Interest and financing expenses will not include inter-group financing costs such as, for example, loans between a Canadian parent corporation and its Canadian subsidiary provided an election is made on a timely basis. Other items such as leasing costs, capitalized interest and loss carryforwards could be affected.
On the good news front, the EIFEL rules allow for the sharing of excess capacity within related and affiliated group members. This would be the case where one entity in the group has interest and financing costs in excess of the 30% limitation whereas another entity in the group has more than enough ATI to absorb that excess. This sharing of excess capacity will serve to mitigate the impact of these rules provided various prescribed forms and elections are filed on a timely basis.
The EIFEL rules will apply to taxation years of corporations and trusts commencing on or after October 1, 2023.
The rules will not apply to so called “Excluded Entities” that are defined as follows:
- Canadian Controlled Private Corporations, together with all associated corporations having a combined taxable capital of less than $50 million.

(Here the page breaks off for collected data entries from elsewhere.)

First-principles data

When CSi2O6 (C2) is calculated with PBEsol, the E_form is -2.23 eV atom⁻¹.
We ran PET-OMat-S (machine-learned potential) on SiSn (P63mc) and found that its energy difference ΔE with respect to the Cm phase is 19.43 meV per atom.
When AlNbO4 (P-4m2) is calculated with PBE (remark: doubtful), the harmonic average of the effective mass of holes over crystal directions is 1.066 m0.
We ran HSE06 on GaAlPSb (Pmm2) (remark: doubtful: the step to a band edge, which was taken from another method's bands, may not hold here) and found that its theoretical energy gap is 1.00 eV.
We ran PET-OMAD-S (machine-learned potential) on La3Ag3Si2Ge (P-6) ((0001) in-plane biaxial strain of +1%, no out-of-plane cell relaxation) and found that its E_strained − E_unstrained is 2.076 meV per atom and its average in-plane stress (σxx + σyy)/2 (tensile > 0) is 1.499 GPa.
We ran HSE06@PBE on W3MoO12 (Pmm2) (ε_biax = -1.6% in the (001) plane) and found that its theoretical energy gap is 1.98 eV.
We ran optB88-vdW on HfTiC2 (R-3m) and found that its electronic DOS in a window of about ±0.2 eV centered on the Fermi energy is 0.145 states/eV per atom.
When Mn3Ir (P6_3/mmc) is calculated with PET-OMAD-S (machine-learned potential), the volume is 11.2 Å³ per atom.
When L12 TiPd3 is calculated with PBE, the Fermi velocity averaged over the Fermi surface is 2.399 10⁵ m/s.
We ran HSE06@PBE on Zn2SnGeO6 (R3) (ε_biax = +3% in the (10-10) plane) and found that its theoretical minimum direct energy gap is 2.436 eV.
We ran LDA on CdZnS2 (P-4m2) (uniaxial [110] strain of +2%) and found that its harmonic average of the effective mass of holes over crystal directions is 0.299 m0, its E_strained − E_unstrained is 1.048 meV per atom and its σ (uniaxial, tension positive) is 0.875 GPa.
When Ta2WGe6 (C222) is calculated with r2SCAN (remark: doubtful: it includes the strain energy of another functional's geometry), the E_form is -0.07 eV atom⁻¹.
When Pt3Pd3GeSi2 (Amm2) is calculated with PBE, the electronic DOS in a window of about ±0.2 eV centered on the Fermi energy is 0.199 states/eV per atom.
When phenacite-type Ge3N4 (ε_biax = -2.4% in the (0001) plane) is calculated with HSE06@PBE, the theoretical energy gap is 3.94 eV.
We ran PET-OMat-S (machine-learned potential) on Mg14CuCoO16 (P4/mmm) and found that its volume is 9.7 Å³ per atom.
We ran r2SCAN on β-quartz SiO2 (uniaxial [1-100] strain of +4.5%) and found that its conduction-band effective mass is 0.52 m0. Experimentally, SiO2 (amorphous) has an electron mass of 0.5 m_e (film, tunnelling effective mass, thermally grown thin oxide, Fowler-Nordheim tunnelling).
When Fe2SeTe (P-3m1) is calculated with PW91, the E_form is 0.09 eV atom⁻¹.
When BaBe2FeO4 (P-62c) is calculated with PBE+U, the volume is 12.5 Å³ per atom.
We ran PW91 on wurtzite GaAs (P63mc) and found that its volume is 23.7 Å³ per atom. When GaAs (F-43m) is measured, the volume is 22.59 Å³/atom (diffraction).
We ran MACE-MPA-0 (machine-learned potential) on PtPd2 (I4/mmm) and found that its minimum optical phonon frequency ω_min at the Γ point (imaginary modes negative) is 104.3 1/cm.
We ran PBE on MgCdZnTe3 (P3m1) and found that its elastic stiffness constant C13 is 23.68 GPa, its elastic stiffness constant C33 is 67.54 GPa, its elastic stiffness constant C44 is 12.75 GPa, its Poisson's ratio (Voigt–Reuss–Hill average) is 0.322, its speed of sound (longitudinal, polycrystalline) is 3.421 km s⁻¹ and its polycrystalline transverse sound velocity is 1.752 km s⁻¹.
We ran revPBE on TaAl (P4/mmm) (+2% uniaxial strain along [001]) (remark: doubtful) and found that its electronic DOS in a window of about ±0.2 eV centered on the Fermi energy is 0.357 states/eV per atom.
When Zn5S3Se2 (R3m) (ε_biax = +1.5% in the (10-10) plane) is calculated with Stillinger-Weber (force field), the E_strained − E_unstrained is 3.557 meV per atom and the average in-plane stress (σxx + σyy)/2 (tensile > 0) is 1.775 GPa.
When MoReSe4 (P-6m2) is calculated with rev-vdW-DF2, the E_form is -0.38 eV atom⁻¹.
When CaBe2CS (P3m1) is calculated with PBEsol+D3(BJ) (remark: doubtful), the minimum optical phonon frequency ω_min at the Γ point (imaginary modes negative) is 194.3 1/cm.
We ran PBEsol on RuIrGeSi (P4mm) (ε_biax = +0.5% in the (001) plane) and found that its lattice constant a is 2.914 Å, its cell parameter along the c axis is 6.333 Å, its density ρ is 12.17 g/cm³, its avg. NN distance rNN is 2.541 Å, its shortest bond length from Ru to its first coordination sphere is 2.491 Å and its maximum distance from Ru to its first-shell neighbors is 2.914 Å.
When NbReSSe3 (P3m1) is calculated with rev-vdW-DF2, the E_form is -0.56 eV atom⁻¹.
We ran GLLB-SC on GeSi5N8 (I-4) (+2% biaxial strain in the (110) plane) (remark: doubtful) and found that its harmonic average of the effective mass of holes over crystal directions is 1.481 m0.
When Sc2GeSiO7 (C2/m) (C2/m chemical order, 100% hetero-pairs) is calculated with SevenNet-0+D3(BJ) (machine-learned potential), the volume is 12.1 Å³ per atom.
We ran MACE-MPA-0 (machine-learned potential) on MnFe2Ru2Ni7 (Pmmm) and found that its bulk modulus B is 207 GPa.
We ran MACE-MPA-0 (machine-learned potential) on SrAg2O2 (I4_1/amd) (remark: doubtful: the cell is unstable against strain in DFT) and found that its elastic stiffness constant C11 is 76.76 GPa, its elastic stiffness constant C12 is 31.12 GPa, its elastic stiffness constant C13 is 55.63 GPa, its elastic stiffness constant C33 is 175.2 GPa and its elastic stiffness constant C44 is -43.42 GPa.
We ran r2SCAN on monoclinic Ga2O3 (ε_biax = +3% in the (001) plane) and found that its theoretical energy gap is 2.13 eV. Measurements on unstrained Ga2O3 (β, C2/m) find a band gap of 4.85 eV.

- Related or affiliated groups of entities having interest and financing expenses net of interest and financing revenues of less than $1 million.
- Canadian resident corporations and trusts together with all of their related and affiliated Canadian resident entities provided that they each meet all of the following conditions:
- At least 90% of their business, undertakings and activities are carried on in Canada.
- The carrying value, as determined under generally accepted accounting principles, of any foreign affiliate or its proportion of the fair market value of the assets of such foreign affiliate is not greater than $5 million.
- No corporation within the related or affiliated group has a related group of non-resident shareholders owning 25% or more of the votes or value of that entity.
- No trust within the related or affiliated group has a non-resident beneficiary or a related group of non-resident beneficiaries owning 25% or more of the interests of the trust.
- No partnership having more than 50% of its partnership units held by non-residents owns shares of corporations or interests in trusts that meet the 25% of votes and value test.
- At least 90% of all interest and financing expenses is not paid to non-arm’s length non-residents and tax-exempt entities.
As can be seen from the narrowness of these exceptions, Excluded Entity status may be difficult to achieve.
The rules are extremely complex and can have a significant impact on cash flows, especially for capital intensive industries. The high interest rates which are anticipated throughout 2024 will magnify the impact of these rules. Impacted taxpayers may wish to look for equity investment in lieu of financing. Of course, each taxpayer must gauge the impact of the EIFEL on their specific facts and circumstances. As with all tax changes, we recommend that you contact your advisors at Richter to determine how you might be affected and what steps might be taken to mitigate their effect.
 Italicized references are defined terms under the Income Tax Act, the explanations of which are beyond the scope of this article.